Drawing: Ben Miles, Nathaniel Parker, Lydia Leonard and Paul Jesson in Wolf Hall / Bring Up The Bodies

Wolf Hall Bring Up The Bodies

After selling out its RSC premiere at Stratford, acclaimed productions of Hilary Mantel’s novels Wolf Hall and Bring Up The Bodies made their London transfer to the Aldwych Theatre in May. Both plays are running in repertory until September.

The double bill, adapted by dramatist Mike Poulton and directed by Jeremy Herrin, tell the compelling story of the political rise to power of Thomas Cromwell, in the court of Henry VIII. He was Britain’s original working class hero, according to the author.

The adaptions compress 1,246 pages of print into five and a half hours of stage time with the complex interactions of 70 characters, seven of whom are annoyingly called Thomas.

Hilary won the 2009 Man Booker Prize for Wolf Hall, and repeated the success with Bring Up The Bodies in 2012. They are the first two parts of Hilary’s projected trilogy of Henry’s fixer – the third, The Mirror and the Light is currently being written “at haste”, as you read this.

Ben Miles plays Cromwell, Lydia Leonard is Anne Boleyn, Nathaniel Parker as Henry VIII and Paul Jesson as Cardinal Wolsey.

Mark Lawson in The Guardian says: “English ecclesiastical reform was driven by the King’s soul as well as his penis… Henry’s succession needs gave an opening to Protestant plotters in his court.”

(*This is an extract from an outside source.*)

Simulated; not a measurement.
{"formula": "RuB2", "space_group": "P6_3/mmc", "property": "Bader charges", "method": {"name": "r²SCAN, with Bader's analysis of the density", "program": "our DFT code", "known_error": "In our tests on over 100 crystals, our DFT code's and VASP's mean charges of an element differed by 0.01 e in the median, and by about 0.3 e at most, in perchlorates, where our DFT code's match a calculation with all the electrons."}, "notes": ["A Bader charge is not an oxidation state: in a salt it's usually smaller, and in an alloy it also counts how the atoms share the space.", "Our own script averages the atoms' charges, and gives any maximum of the density on a bond between two like atoms of a non-metal or metalloid to those atoms.", "Electrons between the atoms, as in an electride, count as an atom's unless the density has a maximum there."], "structure": {"cell": {"a": 2.913, "c": 7.24}, "sites": [["Ru", "2c", "1/3", "2/3", 0.25], ["B", "4f", "1/3", "2/3", 0.5528]], "relaxed_in": "r²SCAN", "starting_structure": "a calculated one from the Alexandria database"}, "values": {"mean_charges_e": {"Ru": 0.17, "B": -0.08}, "mean_basin_volumes_Å3": {"Ru": 12.8, "B": 6.9}}, "ground_state": {"method": "r²SCAN", "program": "our DFT code", "energy_above_hull_meV_per_atom": 16, "magnetic_order": "none"}, "notes_on_the_results": {"notes": ["The remaining notes are on the crystal's structure and ground state.", "The crystal lies 16 meV per atom above another structure of this formula, a measured one (COD 1510818) in space group Pmmn."]}, "run_times": {"this_property": ["Our DFT code, r²SCAN single point with Bader charges (6 atoms, 2,023 k-points): 21 s on 4 vCPUs (Intel Xeon)."]}}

Drawing: Alexander Hanson, Charlotte Spencer and Charlotte Blackledge in Stephen Ward – The Musical

Stephen Ward

Written by Andrew Lloyd Webber, Christopher Hampton and Don Black, and directed by Richard Eyre, Stephen Ward centres on the title character’s involvement with the young showgirl Christine Keeler that lead to one of the biggest scandals and most famous trials of the 20th century.

On the 50th anniversary, it deals with Ward as the ‘victim’ who was set up as a scapegoat when the scandal put the skids under Macmillan’s government in 1963. The Telegraph’s critic Charles Spencer suggests, “A show that may well play a part in the current campaign to quash the society osteopath’s trumped up conviction for living on immoral earnings.”

Alexander Hanson plays the charming and suave well connected bachelor Stephen Ward. Charlotte Spencer is the glamorous Keeler, and Charlotte Blackledge is her bubbly friend Mandy Rice-Davies.

The London wind and rain kindly subsided to allow the three leads to sign my sketch at the uncovered Aldwych stage door after last night’s performance.